• Your assignment
Please answer these from the CG-CLR summary:
(a) Which conference is listed for the paper?
(b) What does the proxy network generate for each sample?
(c) What method is given for selecting the number of clusters K?

• Given passage
----

Covariate-Guided Clusterwise Linear Regression for Generalization to Unseen Data¶

Conference: ICLR2026
OpenReview: https://openreview.net/forum?id=1XowCDuqSM
Code: TBD
Area: Learning Theory / Tabular Regression / Clusterwise Linear Regression
Keywords: clusterwise regression, covariate-guided routing, vector quantization, convergence analysis, PAC generalization bounds

TL;DR¶

Targeting regression tasks where tabular data is only locally linear, this paper proposes CG-CLR: it uses a proxy network to generate local coefficients for each sample, then routes them via hard vector quantization to one of \(K\) shared linear regressors. This allows simultaneous learning of "how to allocate new samples" and "linear models for each cluster" within a single gradient loop, supported by convergence proofs, PAC generalization bounds, and an F-test method for selecting the number of clusters \(K\).

----

• Data for analysis
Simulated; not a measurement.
{"formula": "TiSi2", "space_group": "Cmcm", "property": "dilute substitutional solute", "of": {"solute": "Y"}, "method": {"name": "r²SCAN supercell, relaxed in a fixed cell and corrected for its strain", "program": "dft", "known_error": "In pure non-magnetic metals, plain r²SCAN missed 22 measured heats of solution by 0.13 eV on average and up to 0.5, 32 changes of volume by 0.6 Å³ and up to 3.8, with transition metals' the worst, and 18 bindings with a vacancy by 0.07 eV and up to 0.2, and all three heats at saturation were 0.3 to 0.7 eV too high; no compound was checked."}, "notes": ["One atom of Y took the place of one of Ti or Si in a supercell of 54 atoms that repeats every 9.3 Å, and the atoms were relaxed in the fixed cell. Each of three unlike sites was calculated.", "No site between the atoms was calculated. Each relaxation kept its starting symmetry, so a lower form with less would have been missed. Zero-point motion and the entropy of vibrations are left out.", "An element's sites are numbered in the order in which the structure lists them."], "caution": "Some of these results are doubtful; see the notes after them.", "values": {"replaces": "Ti", "heat_of_solution_from_its_element_eV": -0.37, "chemical_potential_of_the_replaced_atom_for_that_heat_from_its_element_eV": -1.64, "heat_of_solution_at_saturation_eV": 1.56, "change_of_volume_Å3_per_solute_atom": 14.4}, "structure": {"cell": {"a": 3.526, "b": 13.509, "c": 3.567}, "sites": [["Ti", "4c", 0, 0.1032, 0.25], ["Si", "4c", 0, 0.4417, 0.25], ["Si", "4c", 0, 0.7503, 0.25]], "relaxed_in": "r²SCAN", "starting_structure": "a calculated one from the Materials Project"}, "ground_state": {"method": "r²SCAN", "program": "dft", "energy_above_hull_meV_per_atom": 0, "magnetic_order": "none"}, "notes_on_the_results": {"notes": ["Its heat of solution on Ti is −0.37 eV, counted from hcp Y (space group P6_3/mmc, ferromagnetic in r²SCAN, unlike the real metal; the moments lower it by about 40 meV per atom), so dissolving it gives off heat. That is for the growth of the host that favours the solute most, with a chemical potential, counted from the element at 0 K, of −1.64 eV for Ti, in equilibrium with elemental Si. It would be 2.10 eV on Si1 and 2.70 eV on Si2, in the growth that favours each. At saturation the heat on Ti is 1.56 eV, with chemical potentials, counted from the elements at 0 K, of −1.93 eV for Y and −1.64 eV for Ti, in equilibrium with elemental Si and solid Y₃Si₅ from our own calculations. The higher that is, the less dissolves.", "Relaxing moves the nearest atoms: 10 Si by 0.09 Å outwards on average. By the cell's stress and the host's bulk modulus, each atom of Y would swell the crystal by 14.4 Å³, or 101% of a mean atom's volume. For the fixed cell's strain, 0.08 eV has been taken off its energy there. For so large a misfit, larger cells changed the heats by up to 0.2 eV in our tests. No moment was put on the solute."]}, "run_times": {"this_property": ["Choice of a supercell: 3 s on 16 vCPUs (AMD EPYC).", "r²SCAN single point, 9 runs: from 13 s (6 atoms, 1,800 k-points) to 1.9 min (54 atoms, 200 k-points) on 16 vCPUs, summing to 8.7 min.", "r²SCAN relaxation in a fixed cell, 6 runs (54 atoms, 3×3×3 k-mesh): from 26 s (4 steps) to 45 s (7 steps) on 16 vCPUs (AMD EPYC), summing to 3.3 min.", "Together these used 3.2 vCPU-hours.", "Its runs, timed or not, include those on the perfect crystal, but not any shared ones behind its elements' energies and its competing phases."]}}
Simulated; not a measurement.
{"formula": "Na2Mg2FeH8", "space_group": "Pbam", "property": "orbital make-up of the electronic states", "method": {"name": "r²SCAN, with Löwdin's projections of the states", "program": "our DFT code", "known_error": "In our tests on 61 crystals, our DFT code and VASP agreed within 0.05 eV on a centre and 1 point on a share nine times in ten, but another choice of orbitals often changes a share by 10 to 60% of itself, and typically moves a centre by 0.1 eV, or by 0.3 for an early metal's d and 0.7 for a metal's p."}, "notes": ["Our DFT code projects the states on free atoms' orbitals, made orthogonal by Löwdin's method, and our own script averages over energy, so counts and shares are approximate.", "A shell's centre is the mean energy of the middle 80% of its filled states, over all its element's atoms, and its marks are the means around their 10% and 90% points. Its count includes its share of the bonds, so a formally empty shell has one too.", "Energies are from the valence-band top, and states are counted down to −12 eV. A shell may have gaps between its marks, so its centre is a mean and needn't be a level. Weight in a distant band can pull a mark far out, and the centre too.", "The shares of the highest filled and the lowest empty state are means over any states that are degenerate with them. Those within 0.3 eV can differ, since a flatter band nearby can outweigh that state.", "The rest of the states lies in shells that aren't named, such as most elements' outer s, or in no orbital, as between the atoms. Most metals' empty p shells aren't projected on, so their neighbours' counts and shares take in part of that weight.", "The remaining notes are on the crystal's structure and ground state.", "The gap in r²SCAN is typically 20 to 30% too narrow, by our tests."], "values": {"filled_shells": {"Fe 3d": {"electrons_per_atom": 7.3, "centre_eV": -0.84, "lower_mark_eV": -3.7, "upper_mark_eV": -0.1}, "H 1s": {"electrons_per_atom": 1.5, "centre_eV": -3.68, "lower_mark_eV": -6.2, "upper_mark_eV": -2.3}}, "shares_within_0.3_eV_of_the_valence_band_top_percent": {"Fe 3d": 94, "H 1s": 1, "the rest": 5}, "shares_within_0.3_eV_of_the_conduction_band_bottom_percent": {"Fe 3d": 50, "H 1s": 25, "the rest": 26}, "shares_of_the_highest_filled_state_percent": {"Fe 3d": 92, "H 1s": 4, "the rest": 3}, "shares_of_the_lowest_empty_state_percent": {"Fe 3d": 55, "H 1s": 25, "the rest": 20}}, "structure": {"cell": {"a": 5.243, "b": 10.894, "c": 4.435}, "sites": [["Na", "4g", 0.0007, 0.3598, 0], ["Mg", "4h", 0.0371, 0.129, 0.5], ["Fe", "2a", 0, 0, 0], ["H", "4g", 0.0336, 0.1454, 0], ["H", "4h", 0.1449, 0.7191, 0.5], ["H", "8i", 0.216, 0.9882, 0.2436]], "relaxed_in": "r²SCAN", "starting_structure": "a calculated one from the Materials Cloud three-dimensional crystals database, as copied in the data set Massive Atomic Diversity"}, "ground_state": {"method": "r²SCAN", "program": "our DFT code", "energy_above_hull_meV_per_atom": 0, "magnetic_order": "none"}, "run_times": {"this_property": ["Our DFT code, r²SCAN single point with density of states (26 atoms, 90 k-points, 715-point k-mesh for the density of states): 18 s on 16 vCPUs (AMD EPYC)."]}}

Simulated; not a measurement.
{"formula": "Rb2PoSe4", "space_group": "C2/m", "property": "effective masses", "method": {"name": "r²SCAN+rVV10 without spin–orbit coupling or phonons, as the bare bands' conductivity masses, averaged over each edge's carriers at 300 K", "program": "The DFT code and BoltzTraP2 26.3.1", "known_error": "In our tests against HSE06 with spin–orbit coupling, r²SCAN's mean masses were 8% off for the electrons of 12 semiconductors and 13% off for the holes of nine, which were mostly too light."}, "notes": ["A carrier's mass is the harmonic mean over directions.", "The distance to the next band is the least at one k-point, among the states within 0.1 eV of the edge.", "Spin–orbit coupling on its heavy atoms can change the masses markedly.", "Coordinates of k are in the reciprocal axes of the conventional cell.", "The remaining notes are on the crystal's structure and ground state.", "Nearly all the compounds of Po from which the hull is built are copies of like elements' compounds, so a missing competing phase is likelier than usual."], "caution": "Some of these results are doubtful; see the notes after them.", "values": {"electron_mass_mₑ": 0.51, "electron_masses_by_direction_mₑ": {"at 21° from [101]": 0.19, "at 20° from [10−1]": 2.0, "along b": 6.4}, "electron_density_of_states_mass_mₑ": 1.7, "effective_density_of_conduction_states_at_300_K_per_cm3": 5.5e+19, "conduction_bottom_at": "near k = (1, 0.17, −0.5)", "distance_to_the_next_conduction_band_eV": 0.69, "hole_mass_mₑ": 0.6, "hole_masses_by_direction_mₑ": {"along b": 0.34, "at 9° from the normal to the ab plane": 0.7, "at 9° from a": 1.6}, "hole_density_of_states_mass_mₑ": 0.7, "effective_density_of_valence_states_at_300_K_per_cm3": 1.5e+19, "valence_top_at": "Γ", "distance_to_the_next_valence_band_eV": 0.61}, "structure": {"cell": {"a": 11.004, "b": 8.615, "c": 5.332, "beta": 115.89}, "sites": [["Rb", "4i", 0.3257, 0, 0.6759], ["Po", "2a", 0, 0, 0], ["Se", "8j", 0.0859, 0.2413, 0.7344]], "relaxed_in": "r²SCAN+rVV10", "starting_structure": "a guess, made by putting other elements into another crystal's structure, with its cell estimated from like compounds, by learned potentials and a fit to DFT's volumes"}, "ground_state": {"method": "r²SCAN+rVV10", "program": "dft", "energy_above_hull_meV_per_atom": 0, "magnetic_order": "none"}, "notes_on_the_results": {"notes": ["HSE06 puts the conduction bottom at zone-boundary point k = (1, 0, −0.5), so the electrons' masses may differ from these.", "The remaining notes are on the crystal's structure and ground state.", "Spin–orbit coupling narrows the gap in r²SCAN+rVV10 little, if at all. In our tests on such compounds of Pb, Bi or Po, that gap was typically 20 to 30% narrower than HSE06's, which may itself be too wide."]}, "run_times": {"this_property": ["r²SCAN+rVV10 single point with band energies, 2 runs (7 atoms, 45 k-points): 20 s (bands at 1 k-point) and 47 s (bands at 78 k-points) on 4 vCPUs (Intel Xeon).", "r²SCAN+rVV10 single point with band energies, 4 runs (7 atoms, 45 k-points): from 22 s (bands at 290 k-points) to 30 s (bands at 320 k-points) on 16 vCPUs (Intel Xeon), summing to 1.8 min.", "BoltzTraP2, band interpolation and Boltzmann transport (7 atoms, 3 bands, 591 irreducible k-points): 8 s on 4 vCPUs (AMD EPYC).", "Together these used 33 vCPU-minutes."]}}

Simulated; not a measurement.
{"formula": "Tl3GeTe3", "space_group": "P-1", "property": "Bader charges", "method": {"name": "r²SCAN+rVV10, with Bader's analysis of the density", "program": "our DFT code", "known_error": "In our tests on over 100 crystals, our DFT code's and VASP's mean charges of an element differed by 0.01 e in the median, and by about 0.3 e at most, in perchlorates, where our DFT code's match a calculation with all the electrons."}, "notes": ["A Bader charge is not an oxidation state: in a salt it's usually smaller, and in an alloy it also counts how the atoms share the space.", "Our own script averages the atoms' charges, and gives any maximum of the density on a bond between two like atoms of a non-metal or metalloid to those atoms.", "The values leave out spin–orbit coupling.", "The remaining notes are on the crystal's structure and ground state.", "Without spin–orbit coupling, a narrow gap in r²SCAN+rVV10 of a compound of Sb, Te, Hg or Tl can be too wide as well as too narrow.", "With spin–orbit coupling a gap in r²SCAN+rVV10 is usually too narrow, so it needn't be nearer the real one than the gap without."], "caution": "The crystal's structure or ground state is in some doubt; see the notes after the results.", "structure": {"cell": {"a": 9.477, "b": 9.712, "c": 10.528, "alpha": 89.39, "beta": 83.5, "gamma": 79.01}, "sites": [["Tl", "2i", 0.01, 0.3824, 0.3579], ["Tl", "2i", 0.141, 0.2232, 0.9129], ["Tl", "2i", 0.1843, 0.7155, 0.2374], ["Tl", "2i", 0.3082, 0.8501, 0.8418], ["Tl", "2i", 0.4029, 0.0408, 0.3564], ["Tl", "2i", 0.4023, 0.4343, 0.6547], ["Ge", "2i", 0.0778, 0.9818, 0.5859], ["Ge", "2i", 0.4076, 0.4272, 0.0151], ["Te", "2i", 0.0825, 0.0712, 0.2115], ["Te", "2i", 0.1853, 0.208, 0.594], ["Te", "2i", 0.1841, 0.5627, 0.9163], ["Te", "2i", 0.2858, 0.7701, 0.524], ["Te", "2i", 0.3671, 0.3818, 0.2573], ["Te", "2i", 0.5034, 0.1957, 0.8909]], "relaxed_in": "r²SCAN+rVV10", "starting_structure": "a calculated one from the Materials Project"}, "values": {"mean_charges_e": {"Tl": 0.44, "Ge": 0.34, "Te": -0.55}, "mean_basin_volumes_Å3": {"Tl": 31.9, "Ge": 18.9, "Te": 40.6}}, "ground_state": {"method": "r²SCAN+rVV10", "program": "our DFT code", "energy_above_hull_meV_per_atom": 0, "magnetic_order": "none"}, "notes_on_the_results": {"notes": ["The remaining notes are on the crystal's structure and ground state.", "The ground state's band edges weren't searched for again with spin–orbit coupling, so its gap with that may be too wide."]}, "run_times": {"this_property": ["Our DFT code, r²SCAN+rVV10 single point with Bader charges (28 atoms, 48 k-points): 57 s on 16 vCPUs (AMD EPYC)."]}}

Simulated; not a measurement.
{"formula": "V(SO4)F3", "space_group": "Pbcn", "property": "Bader charges", "method": {"name": "r²SCAN+rVV10, with Bader's analysis of the density", "program": "our DFT code", "known_error": "In our tests on over 100 crystals, our DFT code's and VASP's mean charges of an element differed by 0.01 e in the median, and by about 0.3 e at most, in perchlorates, where our DFT code's match a calculation with all the electrons."}, "notes": ["Sites are numbered by element in the order of the structure's list, and are given only where an element's atoms differ by 0.05 e or more.", "A Bader charge is not an oxidation state: in a salt it's usually smaller, and in an alloy it also counts how the atoms share the space.", "Our own script averages the atoms' charges, and gives any maximum of the density on a bond between two like atoms of a non-metal or metalloid to those atoms."], "caution": "The crystal's structure or ground state is in some doubt; see the notes after the results.", "values": {"mean_charges_e": {"V": 2.51, "S": 3.98, "O": -1.22, "F": -0.54}, "charges_of_unlike_sites_e": {"O1": -1.14, "O2": -1.3, "F1": -0.63, "F2": -0.5}, "mean_basin_volumes_Å3": {"V": 6.1, "S": 3.8, "O": 15.9, "F": 14.8}}, "structure": {"cell": {"a": 10.364, "b": 7.034, "c": 7.043}, "sites": [["V", "4a", 0, 0, 0], ["S", "4c", 0, 0.3672, 0.25], ["O", "8d", 0.059, 0.2211, 0.1049], ["O", "8d", 0.1037, 0.4661, 0.3372], ["F", "4c", 0, 0.8909, 0.25], ["F", "8d", 0.1572, 0.0737, 0.4654]], "relaxed_in": "r²SCAN+rVV10", "starting_structure": "a calculated one from the Alexandria database"}, "ground_state": {"method": "r²SCAN+rVV10", "program": "our DFT code", "energy_above_hull_meV_per_atom": 106, "magnetic_order": "none"}, "notes_on_the_results": {"notes": ["The basins leave out 8% of the cell, where the density is under 0.001 electrons per bohr³.", "The remaining notes are on the crystal's structure and ground state.", "At its size, the gap in r²SCAN+rVV10 is typically 20 to 40% too narrow, by our tests, and can be under half the real one."]}, "run_times": {"this_property": ["Our DFT code, r²SCAN+rVV10 single point with Bader charges (36 atoms, 72 k-points): 35 s on 16 vCPUs (Intel Xeon)."]}}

----

• Your response
(a) ICLR2026
(b) Local coefficients
(c) An F-test method